The Angus Library and Archives organizes "taster" sessions of archive. During this sessions the staff try to solve some issue and win some challenges directly tied to the relationship between non-public and archives. Design a plan to solve these issues is a vital turning point to elaborate an audience development plan specifically related to the archives.
Beyond the Atlantic Ocean it's possible to point a large list of experiments and activities, big and small, carried out by local archives that are very interesting in order to reflect about archives possible public and activity aimed to reach it.
Two public libraries in Mississippi have implemented flourishing outreach and engaging programs that connect the archives to both local youth and their communities. The programs— Tales from the Crypt in Columbus and Headstone Stories in Indianola —can serve as models for establishing a similar program in a community.
The pattern of this activity is focus about heritage, ancestors and introduction to research activity for young students.
In 1991, history a teacher, Carl Butler, started the Tales from the Crypt program at the Mississippi School for Math and Science (MSMS) in Columbus. Fifty to sixty high school juniors participate in this activity; each participant must research an individual buried in the local graveyard.
Armed with their assigned individuals, students investigate via local court case documents, newspapers, family histories, and manuscript collections available at the Local History Department (LHD) in the Columbus-Lowndes Public Library (CLPL). After five months of conducting research, the students write 10- to 20-page papers on the lives of their residents from long ago. During this process, they learn how to cite sources, decipher between primary and secondary sources, and much more. Following completion of their papers, 12 students are chosen to create vignettes on their researched individuals or someone associated with those people. In order to overcome the issues about staff and document's access the activity foreseen some tools.
The staff give students several tools to help them work as independently as possible.
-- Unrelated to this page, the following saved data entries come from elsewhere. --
Calculated properties

According to LAK, FeLaO2S [P4/mmm] has a net magnetic moment of 0.89 μB per atom. According to DFT (PBE), Fe4MgNiO8 [R3m] (shear strain of +1.12% between the [11-20] and [0001] directions) has a spin polarisation near the Fermi level of -12.44 %, a largest spin moment on one atom of 3.856 μB and a shear stress of 0.525 GPa. At the rev-vdW-DF2 level, GeO2Pb [Cm] shows a calculated smallest direct gap of 1.617 eV. According to PBE+D3(BJ), Pt2Se4Te2V [C2/m] (uniaxial strain ∥ [010]: -1.6%) has a lattice constant a of 6.680 Å, a lattice constant b of 11.01 Å, a lattice constant c of 5.273 Å, a density of 8.674 g/cm³, a mean distance to the nearest neighbour of 2.552 Å and a shortest distance from Se to its first shell of neighbours of 2.511 Å. At the DFT (PBEsol) level, Mg3S4Se4Zn5 [Pm] (uniaxial strain ∥ [010]: -0.75%) shows a lattice constant a of 9.471 Å, a lattice constant b of 3.924 Å, a lattice constant c of 9.478 Å, a density of 3.985 g/cm³, a mean distance to the nearest neighbour of 2.384 Å and a shortest distance from Se to its first shell of neighbours of 2.423 Å. At the AM05 level, O6Pb2SbV [Amm2] ((100) in-plane biaxial strain of +0.75%) shows a calculated band gap of 1.49 eV. According to PBE+U, Na2O5SiV [P4/nmm] has a formation energy of -2.66 eV per atom. According to SevenNet-l3i5 (machine-learned potential), SbSe10Ta3 [Pmm2] has a lowest optical phonon at the zone centre (negative if imaginary) of -137.1 cm⁻¹.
Calculated properties

1. am-InGaZnO4, In atom (bonded to 4 O; 3.32 Å from the defect) at an O vacancy (charge 0; the missing O was bonded to 2 Ga and 1 Zn; nearest metals Ga at 1.6 Å, Zn at 1.6 Å, Ga at 1.7 Å, Zn at 3.1 Å and In at 3.3 Å): LAK on r2SCAN geometries (remark: such values missed their lab check, which had only other elements; a learned potential made the glass) ¹¹⁵In NMR quadrupolar coupling parameter C_Q 171 MHz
First-principles data

Crystal, Space group, Functional, Bulk modulus B [GPa]
tetragonal Hf3Te2, "I4/mmm, No. 139", DFT-PBE, 31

At the beginning of the fall semester, students receive two important items: a pathfinder and a library card. The pathfinder includes a list of the major resources in archives and libraries involved, such as marriage records, microfilm, and manuscript collections.
This introduction to archival tools, like an inventory, a pathfinder, a guide, is a crucial passage in order to introduce the value of an archive into a young mind. Due to this introduction, well tied to a school activity, the presence of archival institutions among the heritage place landscape could finally emerge. The tools involved in this interesting Mississipi Archives activity give a description of each resource, its location, and a guide to citing the resource. Students also receive a library card, giving them remote access to the online database HeritageQuest. This allows them to continue their research from their dorm rooms beyond library operating hours, another way to bypass a characteristic limitation of archival activity.
Every year, the local newspapers— The Commercial Dispatch and The Packet— write articles about the "research" and this small media support aids the spreading of the activity and its audience development value.
So it's possible to state that community with a specific feature bonded to a specific archive could be more easily involved into that archive's activity. This feature could be related to a place or to an event (a public park, a memory monument, a specific neighbor, a minority, a shared struggle for rights), but is important that the audience development strategy is well focused about this specific topic, in order to escape the shadowy framework of activity generally related to the "history" and to an undistinguished "past". Also it's possible to obtain precious information about the role of the school system and the alluring prospective to lead the students in a practical activity actually related to their own past.
 Archival Outlook, May/June, 2012, p. 27.